Depending on the data type of the underlying data structure, np.nan
, pd.NaT
, None
and pd.NA
all encode missing data in pandas.
Polars and PyArrow, instead, treat NaN
as a valid floating point value which is rare to encounter and more often produced as the result of a computation than explicitly set during data initialization; they treat null
as the missing data indicator, regardless of the data type.

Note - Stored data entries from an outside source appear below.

Estimates from a network trained on simulations (not first-principles results)

[ML-r²SCAN] intermetallic NbCr4W5 (P4/mmm): atomization energy per atom with SOC = 5.75 eV per atom
[ML-r2SCAN+rVV10] rubidium magnesium plutonium sulfide Rb2MgPuS4 (Cc): energy separation to the next conduction band of the same spin = 0.04 eV
[ML-r²SCAN] As7GeLaPd4Y7 (P63mc): DOS at E_F = 0.235 per eV per atom
[ML-r²SCAN] calcium cobalt platinum germanide CaCo2PtGe2 (Imma): highest plasma frequency ω_p in any direction = 2.65 eV
[ML-r²SCAN] intermetallic La2Zn15W2 (P-3c1): spectral reflectance R(λ) at 650 nm = 59.8 %
[ML-r²SCAN] Ca4Y4Mg3Sb12Au9 (Pmmm): transverse sound velocity = 1.96 km s⁻¹
[ML-r²SCAN] Sr15Mg3In2Ag9Pd6 (R-3m): free-carrier plasma energy without interband screening = 2.43 eV
[ML-r²SCAN] InO6Ra2Sb (Fm-3m), (1 0 0) slab, from the bulk band edges: electron affinity = 3.36 eV
[ML-r2SCAN+SOC] O14P2Sn2Te2Zn3 (P21/c): r²SCAN energy gap with spin-orbit interaction = 3.46 eV
[ML-r2SCAN+rVV10 with HSE06 band edges] spinel Mg2GeO4 (111) deposited on rhombohedral Ca2AsI (10-14): CBM of Mg2GeO4 relative to Ca2AsI = -0.52 eV
[ML-r2SCAN+rVV10 with HSE06 band edges] Cu2CdSnTe4 (I-42m), N on Te's site (remark: further charges may be stable): (0/1-) defect level below the bottom of the conduction band = 0.67 eV
[ML-r2SCAN shifted to the HSE06 gap+SOC] barium lead sulfide BaPb2S3 (Immm): estimated absorption onset relative to the band gap = 0.060 eV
A fitted model's guesses for known or invented materials (not calculations).

We ran ML-r²SCAN+rVV10 on amorphous SiNH (atomic ratio Si:N:H = 37:28:35, 2.210 g/cm3) (remark: a learned potential made the glass) and found that its formation energy is -0.50 eV per atom.

We ran ML-r²SCAN+rVV10 on amorphous Si<sub>0.7</sub>P<sub>0.17</sub>Zn<sub>0.13</sub>O<sub>1.96</sub> (remark: a learned potential made the glass) and found that its Young modulus is 58 GPa.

Neural-network predictions for possibly hypothetical materials (not calculations):

ML-r2SCAN run on strontium ruthenium oxide (SrRuO3) [R-3m], neutral missing oxygen atom (v_O) finished: M_tot(with vacancy) − M_tot(pristine) = 0.021 μ_B
ML-r2SCAN run on francium rubidium lithium fluoride (Fr3RbLi4F8) [P6_3/m] finished: ionic dielectric constant ε_ion = 5.6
{"formula": "niobium digermanide/CdZnTe2(001) interface", "xc": "ML-DFT-r2SCAN", "interface energy [J/m²]": 1.16}
{"formula": "manganese(III) sulfate", "sg": "C2/c, No. 15", "case": "at a temperature of 300 K", "xc": "ML-r²SCAN+U", "isotopically pure lattice thermal conductivity [W/(m K)]": 1.56}
{"formula": "SiPtCu4", "sg": "P21/c, No. 14", "xc": "ML-DFT-HSE06", "estimated band gap [eV]": 0.00}
{"formula": "YAl3S6", "sg": "P21/m", "xc": "ML-DFT-r2SCAN", "electronic permittivity by r2SCAN": 6.39}
{"formula": "ZrScSn2As2Se2S", "sg": "Pma2", "xc": "ML-DFT-r2SCAN", "resistivity at 300 K [μΩ cm]": 45.2}
{"formula": "(001)-oriented Zr5GaSn3Mo surface", "sg": "C2/m, No. 12", "xc": "ML-DFT-r2SCAN", "work function [eV]": 3.83}
{"formula": "zirconia(110) [Fm-3m] contacted by lithium(110) [Im-3m], fit 2", "xc": "ML-r²SCAN+rVV10 with HSE06 band edges", "remark": "this method failed a lab check", "electron barrier [eV]": 0.54}
{"formula": "amorphous Hf0.7Zr0.3OxNy (N/(N+O) = 0.06)", "xc": "ML-r²SCAN+rVV10", "remark": "a learned potential made the glass", "Young's modulus [GPa]": 150}
{"formula": "monolayer SnSe on Nb2CS2", "xc": "ML-r²SCAN+rVV10", "unrelaxed work of separation [J/m²]": 0.43}
{"formula": "YCrOS2", "sg": "C2/m, No. 12", "xc": "ML-DFT-HSE06", "estimated band gap [eV]": 1.30}
{"formula": "CsSrScF6", "sg": "Imma, No. 74", "xc": "ML-DFT-r2SCAN", "static dielectric constant": 8.8}
{"formula": "amorphous Si59Au32W9 oxide", "xc": "ML-r²SCAN+rVV10", "remark": "a learned potential made the glass", "Young's modulus [GPa]": 53}
{"formula": "NaPtF6", "sg": "R-3, No. 148", "xc": "ML-DFT-r2SCAN", "plasma frequency [eV]": 0.67}
{"formula": "Na2LiAsO4", "sg": "Cmc21, No. 36", "xc": "ML-DFT-r2SCAN", "static dielectric constant": 6.03}
{"formula": "amorphous GeO2-SnO2-La2O3 (34.9 mol% SnO2 and 16.3 mol% La2O3, balance GeO2)", "xc": "ML-r²SCAN+rVV10", "remark": "a learned potential made the glass", "Young's modulus [GPa]": 86}
{"formula": "two-layer PtAs2O6", "xc": "ML-r²SCAN+rVV10", "remark": "this method failed a lab check", "work of separation [J/m²]": 0.440}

ML estimates for real and hypothetical materials.

formula	functional	remark	n-type barrier height [eV]
monolayer WSSe (Se side down) on Pd(111)	ML-r2SCAN+rVV10 with HSE06 band edges	this method failed a lab check	1.27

formula; symmetry; case; method; remark; result
InAsSe3S; P1; -; ML-HSE06, on the structure from r2SCAN+rVV10; -; optical dielectric constant ε_∞ calculated with HSE06 6.46
amorphous K8Ge29As22S41 (at.%); -; -; ML-r2SCAN+rVV10; a learned potential made the glass; mass per unit volume 3.62 g/cm^3
a-Be0.9Zr0.1O1.1/4H-SiC gate stack; -; -; ML-r2SCAN with hybrid band edges; "a learned potential made the glass; this method failed a lab check"; ΔE_c (insulator minus the semiconductor) 1.67 eV
tetragonal MgF2 (100) on top of orthorhombic SrGd2O4 (001); -; -; ML-r2SCAN+rVV10; this method failed a lab check; work of interfacial separation 1.13 J m⁻²
BiSc0.25Al0.75O3/BaSn0.75Zr0.25O3 heterostructure, (001) orientation, at the in-plane lattice constant of NdScO3; -; -; an ML model of a dielectric-dependent hybrid+SOC; this method failed a lab check; conduction-band edge of the second layer above that of the first layer 0.81 eV
YLa2N2; R-3m; -; ML-r2SCAN+rVV10; -; G-modulus 27.0 GPa
Zr3CoFe2; P6/mmm; (20-21) slab; ML-DFT-r2SCAN; -; E_surf 1.97 J m⁻²
film of rock-salt LiH (100) on cubic K2SiF6 (110); -; -; ML-r2SCAN+rVV10 with HSE06 band edges; -; valence-band edge of the film above that of the substrate 5.67 eV
MgB9O16H3; P1; -; ML-DFT-HSE06; -; predicted VBM–CBM gap 7.96 eV
Ba7Mg3Li10N10; C222; (510) slab; ML-DFT-r2SCAN; -; ionization energy 2.04 eV
Ce (111) deposited on YF3 (111) (β-YF3 structure); -; -; ML-r2SCAN+rVV10 with HSE06 band edges; -; E_c − E_F at the interface 2.78 eV
Ce (001) deposited on CaWO4 (001) (scheelite structure); -; -; ML-r2SCAN+rVV10 with HSE06 band edges; -; E_c − E_F at the interface 0.83 eV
- Tb2Mg8MnIr (P-4, No. 81): ML-DFT (r2SCAN) interband ε2 (3 eV) 10.0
Approximate values from a learned model (not simulated directly)

When the (001) Cs₂GeSb₂ surface in Ibam is calculated with ML-r²SCAN, the ionization potential is 2.58 eV. When Y₈NSe₄S₃ in R3̄m is calculated with ML-r²SCAN, the estimated band gap is 0.00 eV.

ML-DFT-r2SCAN predicts that nitrogen-site carbon in SiPN (space group Pnma, no. 62) (remark: further charges may be stable) has a (0/-1) defect level above the top of the valence band of 0.99 eV.
ML-DD-RSH-CAM gives indium-site carbon in InSb₂S₄Cl (space group C2/m, no. 12) (remark: further charges may be stable) a (0/-1) defect level above the top of the valence band of 1.53 eV.
ML-r2SCAN with HSE06 band edges gives S vacancy in EuTa2WS6 (space group P-6) (remark: further charges may be stable) a (0/-1) defect level above the top of the valence band of 0.96 eV.
ML-DFT-HSE06 gives Al on Ge's site in Cu2HgGeS4 (space group Pmn21) (remark: further charges may be stable) a (0/-1) defect level above the top of the valence band of 0.05 eV.
ML-DFT-HSE06 predicts that a missing tantalum atom in LiTa₂AlS₄ (space group I4̄2m, no. 121) (remark: further charges may be stable) has a (0/-1) defect level above the top of the valence band of 0.50 eV.
ML-r2SCAN+rVV10 with HSE06 band edges gives a missing indium atom in AgBe₂InS₄ (space group I4̄2m, no. 121) (remark: further charges may be stable) a (0/-1) defect level above the top of the valence band of 1.02 eV.
ML-DFT-HSE06 gives Si vacancy in MgZnSi2P4 (space group I-4) (remark: further charges may be stable) a (0/-1) defect level above the top of the valence band of 1.90 eV.
ML-DFT-HSE06 predicts that a missing bismuth atom in Al₅BiP₄ (space group I4̄, no. 82) (remark: further charges may be stable) has a (0/-1) defect level above the top of the valence band of 1.23 eV.
ML-DD-RSH-CAM gives lanthanum-site magnesium in La₂O₂Te (space group I4/mmm, no. 139) (remark: further charges may be stable) a (0/-1) defect level above the top of the valence band of 0.05 eV.
ML-DFT-HSE06 predicts that Sc on Sr's site in SrSc2O4 (space group Fd-3m) (remark: further charges may be stable) has a (0/-1) defect level above the top of the valence band of 5.22 eV.
ML-DFT-HSE06 predicts that Sn on Sr's site in Sr2NbN3 (space group C2/c) (remark: further charges may be stable) has a (0/-1) defect level above the top of the valence band of 2.85 eV.
ML-r2SCAN+rVV10 with HSE06 band edges gives zinc-site lithium in ordered Cd₀.₂Zn₀.₈Te₀.₈Se₀.₂ (space group Imm2, no. 44) (remark: further charges may be stable) a (0/-1) defect level above the top of the valence band of 0.03 eV.
ML-r2SCAN with HSE06 band edges gives zinc-site lithium in Zn₄V₂O₉ (space group P2₁, no. 4) (remark: further charges may be stable) a (0/-1) defect level above the top of the valence band of 0.80 eV.
ML-r2SCAN with HSE06 band edges predicts that gallium-site magnesium in GaNbO₄ (space group C2/m, no. 12) (remark: further charges may be stable) has a (0/-1) defect level above the top of the valence band of 1.05 eV.
ML-r2SCAN with HSE06 band edges predicts that carbon on the nitrogen site in In₂(CN₂)₃ (space group R3̄c, no. 167) (remark: further charges may be stable) has a (0/-1) defect level above the top of the valence band of 1.80 eV.
ML-DD-RSH-CAM gives phosphorus-site gallium in ZnP₂ (space group P2₁/c, no. 14) (remark: further charges may be stable) a (0/-1) defect level above the top of the valence band of 1.01 eV.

amorphous Zr45Se39Si16 oxide by ML-r2SCAN+rVV10 (remark: a learned potential made the glass) → energy of formation ΔE_f -2.5 eV/atom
Neural-network predictions for materials that may not exist

ML-r2SCAN+rVV10 run on Ba3CuZn3 intermetallic (C2/m), (001)-oriented surface finished: surface energy per unit area = 0.4 J/m²
ML-r²SCAN run on strontium scandium gallium oxide Sr5Sc6Ga4O20 (P63/m), (10-10)-oriented surface finished: surface energy per unit area = 1.3 J/m²
ML-r2SCAN+rVV10 run on silver scandium hafnium sulfide AgScHf2S6 (P-31m), (10-12)-oriented surface finished: surface energy per unit area = 0.6 J/m²
ML-r²SCAN run on Fe3Mg4 intermetallic (I4/mmm), (110)-oriented surface finished: surface energy per unit area = 1.2 J/m²
ML-r2SCAN+U run on Ga2Mo3O12 (R-3c), (10-14) surface finished: surface energy per unit area = 0.4 J/m²
ML-r2SCAN+rVV10 run on bismuth chromium sulfide Bi2CrS4 (P3), (0001)-oriented surface finished: surface energy per unit area = 0.3 J/m²
ML-r²SCAN run on BaZrAl3F15 (Pca21), (100) surface finished: surface energy per unit area = 0.6 J/m²
ML-r2SCAN+rVV10 run on VZn6 (Fm-3m), (311) surface finished: surface energy per unit area = 1.5 J/m²
ML-r2SCAN+rVV10 run on AsInSe2 (P4/mmm), (102) surface finished: surface energy per unit area = 0.2 J/m²
ML-r²SCAN run on (11-2)-oriented GeTaN3 surface (Cc) finished: surface energy per unit area = 1.5 J/m²
ML-r²SCAN run on (11-22)-oriented Ag5HgSbO6 surface (P-31c) finished: surface energy per unit area = 0.7 J/m²
ML-GGA-PBEsol run on Cs3In2V2O8(AsO4) (P-1), (001) surface finished: surface energy per unit area = 0.2 J/m²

ML estimates (not first-principles results):

NiMnGeO5 in P-1
functional: ML-r2SCAN+U
remark: without LO-TO splitting
highest phonon wavenumber at q = 0 (without LO–TO splitting): 805 1/cm

interface of Ge0.5625Si0.4375 with Ge0.4375Si0.5625 (substrate: Si0.875Ge0.125(001))
functional: ML-HSE06 + SOC
remark: this method failed a lab check
Ev(Si0.4375Ge0.5625) - Ev(Si0.5625Ge0.4375): 0.14 eV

Properties predicted by machine learning for known or invented materials:

amorphous germanium-antimony-selenium-sulfur (13 at.% Ge, 14 at.% Sb, 34 at.% Se and 39 at.% S) by an ML model of a learned potential -> density ρ 3.70 g cm⁻³
Y3In (P63/mmc), neutral Y vacancy, Y-rich by ML-r²SCAN -> E_form 1.24 eV
Ti3Au/GaN(0001) by ML-r2SCAN with HSE06 band edges (remark: this method failed a lab check) -> n-SBH 0.53 eV
CaGa4O7(110) (C2/c, #15), from the bulk band edges by ML-HSE -> VBM depth below vacuum 7.67 eV
amorphous Ni64B17Si19 by ML-r²SCAN (remark: a learned potential made the glass) -> density ρ 7.45 g cm⁻³
Hg5OS4 (I-4m2), (105) surface by ML-r²SCAN -> surface energy σ 0.22 J/m2
rhombohedral NdAlO3(11-20) covered by hexagonal Cd(0001) by ML-r2SCAN+rVV10 with HSE06 band edges (remark: this method failed a lab check; 4f levels left out) -> n-SBH 1.41 eV
HfTa5N3(130) (Cmmm, #65) by ML-r²SCAN -> work function 3.88 eV
LaZnSiSb(112) (P-4m2, #115) by ML-r2SCAN+rVV10 -> work function 3.79 eV
cubic RbCaF3(100)/rock-salt LiF(100) stack by ML-r2SCAN+rVV10 (remark: this method failed a lab check) -> interface separation energy 0.59 J/m2
Fe (Fm-3m, #225), single manganese impurity atom by ML-r²SCAN -> E_sol relative to the pure solute element 0.29 eV
BaHf4Se8 (R-3m, #166) by ML-r2SCAN+rVV10 -> Drude plasma energy ħΩ_p 2.86 eV
Si3Ni12IrO20 (P4mm, #99) by ML-r2SCAN+U -> effective mass of holes 4.3 mₑ
Pt(111)/olivine-type BeAl2O4(100) by ML-r2SCAN+rVV10 with HSE06 band edges -> n-SBH 5.93 eV
Ti32AlFe3Pd12 (Pm, #6) by ML-r²SCAN -> E_f -0.35 eV/atom
Si0.125Ge0.78125Sn0.09375/GaAs, pseudomorphic on Ge(110) by ML-HSE06 with spin–orbit coupling (remark: this method failed a lab check) -> valence band offset of Si0.125Ge0.78125Sn0.09375 with respect to GaAs 0.68 eV
Y2O3 (P-3m1, #164), Al_Y center by ML-DD-RSH-CAM (remark: further charges may be stable) -> (0/1−) level relative to the valence band maximum 6.19 eV
TiCuGa2 (P4/mmm, #123) by ML-r2SCAN, quasi-harmonic to first order -> r²SCAN orientation-averaged coefficient of linear thermal expansion at 300 K 12.6 ppm/°C
amorphous Si27.3Ca12.3O47.8N12.7 by ML-r²SCAN (remark: a learned potential made the glass) -> dielectric constant κ (static) 8.0
Ba2TiO4 (I4/mmm, #139) by ML-r²SCAN (remark: without LO-TO splitting) -> highest optical phonon frequency at Γ 500 cm^-1
Ta3W–a-ZrO2 interface by ML-r²SCAN (remark: a learned potential made the glass) -> ideal work of separation with unrelaxed surfaces 3.71 J/m2
amorphous Ge32Ga4Te64 by ML-r2SCAN+D3 (remark: a learned potential made the glass) -> per-atom formation energy 0.03 eV/atom
Sb2SiO5 (P2_1/c, #14), vacancy-mediated O self-diffusion, ion charge: -2, path: the easiest by ML-HSE06 on a learned potential's paths -> diffusion barrier 0.66 eV
amorphous (Ti0.69Si0.31)O2 by ML-r2SCAN+rVV10 (remark: a learned potential made the glass) -> density ρ 3.26 g cm⁻³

A fitted model's guesses for known or invented materials (not first-principles results).

Q: What does ML-r2SCAN give for In2CuAsS2 (space group I-4m2) (remark: without LO-TO splitting)?
A: The highest zone-center phonon frequency is 292 cm-1.

Q: What does ML-r2SCAN give for manganese(II) selenate (space group Pmn2_1) (remark: without LO-TO splitting)?
A: The highest zone-center phonon frequency is 902 cm-1.

Task: estimate the ML-r2SCAN result for ScHfIrPd (space group F-43m) (remark: without LO-TO splitting).
Answer: highest zone-center phonon frequency 212 cm-1

Task: estimate the ML-r2SCAN result for Au2CuF8 (space group P2_1/c) (remark: without LO-TO splitting).
Answer: highest zone-center phonon frequency 629 cm-1

Task: estimate the ML-r²SCAN+rVV10 result for LuCsSiS4 (space group P2_12_12_1) (remark: without LO-TO splitting).
Answer: highest zone-center phonon frequency 571 cm-1

Q: What does ML-r²SCAN+rVV10 give for indium thioiodide (space group P2_1/c) (remark: without LO-TO splitting)?
A: The highest zone-center phonon frequency is 340 cm-1.

Task: estimate the ML-r2SCAN result for Ga2MgGeS6 (space group P-42m) (remark: without LO-TO splitting).
Answer: highest zone-center phonon frequency 417 cm-1

Q: What does ML-r2SCAN give for MoBeCa2N4 (space group Pmn2_1) (remark: without LO-TO splitting)?
A: The highest zone-center phonon frequency is 919 cm-1.

Q: What does ML-r2SCAN give for CeRhAs (space group Pnma) (remark: without LO-TO splitting)?
A: The highest zone-center phonon frequency is 223 cm-1.

Q: What does ML-r2SCAN give for Ti3SiC (space group F-43m) (remark: without LO-TO splitting)?
A: The highest zone-center phonon frequency is 662 cm-1.

Q: What does ML-r²SCAN+rVV10 give for Cd2ZnNa6Ge3S12 (space group C2/c) (remark: without LO-TO splitting)?
A: The highest zone-center phonon frequency is 418 cm-1.

Task: estimate the ML-r2SCAN result for Pd4GaZrCa2 (space group Cmm2) (remark: without LO-TO splitting).
Answer: highest zone-center phonon frequency 233 cm-1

Surrogate-model predictions for materials that may not exist (not calculations)

## rhombohedral BiCsO2 [R-3m, no. 166]
ML-r²SCAN results
electron effective mass m*: 0.49 m0

## triclinic NbZnLaBaO6 [P1, no. 1]
ML-r²SCAN results
electron effective mass m*: 3.1 m0

## tetragonal Ti6Pb5GeO18 [P4mm, no. 99]
ML-r2SCAN+rVV10 results
electron effective mass m*: 1.45 m0

## Na6Ge2Se7 [C2/c]
ML-r2SCAN+rVV10 results
electron effective mass m*: 0.45 m0

## Mn3VBr8 [R-3m]
ML-r2SCAN+U+rVV10 results
electron effective mass m*: 2.24 m0

## Ba2ScSbO6 [P21/c]
ML-r²SCAN results
electron effective mass m*: 0.65 m0

## Pb2PdI6 [P21/c]
ML-r2SCAN+rVV10 results
electron effective mass m*: 1.74 m0

## orthorhombic Sr3GeO4 [Pmn21, no. 31]
ML-r²SCAN results
electron effective mass m*: 1.07 m0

## Ga6PaAsO12 (space group Immm)
ML-r2SCAN, with HSE06's ε∞ results
ε(0): 25.1

## AuFeF6 (space group P-1)
ML-r2SCAN+U+rVV10 and HSE06 results
ε(0): 6.13

## WAg6O6 (space group R-3)
ML-r2SCAN meta-GGA results
ε(0): 18.7

## CdNa2GeS4 (space group P-1)
ML-HSEsol results
ε(0): 9.3

## Sr3Sc2WO9 (space group R32)
ML-r2SCAN meta-GGA results
ε(0): 38.6

## SrMgSiO4 (space group Pnma)
ML-r2SCAN meta-GGA results
ε(0): 8.4

## Sn2N3H (space group Cmc21)
ML-r2SCAN+rVV10 results
ε(0): 9.9

## UAc2Ba3Rb6As7P (space group C2/m)
ML-r2SCAN and r2SCAN+rVV10 results
ε(0): 15.5

## Ba3IrO6 (space group C2/m)
ML-r2SCAN+U results
ε(0): 21.5

## HgAg2SiS4 (space group I-42m)
ML-r2SCAN meta-GGA results
ε(0): 13.0

## Sr2KFrF6 (space group P1)
ML-r2SCAN meta-GGA results
ε(0): 7.4

## Sm2O3 (space group R-3c)
ML-r2SCAN meta-GGA results
ε(0): 16.5

## TiTe2O6 (space group P21/c)
ML-r2SCAN meta-GGA results
ε(0): 26.5

## Li2BInO4 (space group P-1)
ML-r2SCAN meta-GGA results
ε(0): 7.9

## SbOF (space group Cc)
ML-r2SCAN and r2SCAN+rVV10 results
ε(0): 12.6

## Cu3Zn3HfGd3Na5As9 (space group P21)
ML-r2SCAN and r2SCAN+rVV10 results
ε(0): 18.3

In Narwhals, then, is_null
behaves differently across backends (and so do drop_nulls
, fill_null
and null_count
):
import narwhals as nw
import numpy as np
from narwhals.typing import IntoFrameT
data = {"a": [1.4, float("nan"), np.nan, 4.2, None]}
def check_null_behavior(df: IntoFrameT) -> IntoFrameT:
return nw.from_native(df).with_columns(a_is_null=nw.col("a").is_null()).to_native()
import pandas as pd
df = pd.DataFrame(data)
print(check_null_behavior(df))
a a_is_null
0 1.4 False
1 NaN True
2 NaN True
3 4.2 False
4 NaN True
import polars as pl
df = pl.DataFrame(data)
print(check_null_behavior(df))
shape: (5, 2)
┌──────┬───────────┐
│ a ┆ a_is_null │
│ --- ┆ --- │
│ f64 ┆ bool │
╞══════╪═══════════╡
│ 1.4 ┆ false │
│ NaN ┆ false │
│ NaN ┆ false │
│ 4.2 ┆ false │
│ null ┆ true │
└──────┴───────────┘
import pyarrow as pa
df = pa.table(data)
print(check_null_behavior(df))
pyarrow.Table
a: double
a_is_null: bool
----
a: [[1.4,nan,nan,4.2,null]]
a_is_null: [[false,false,false,false,true]]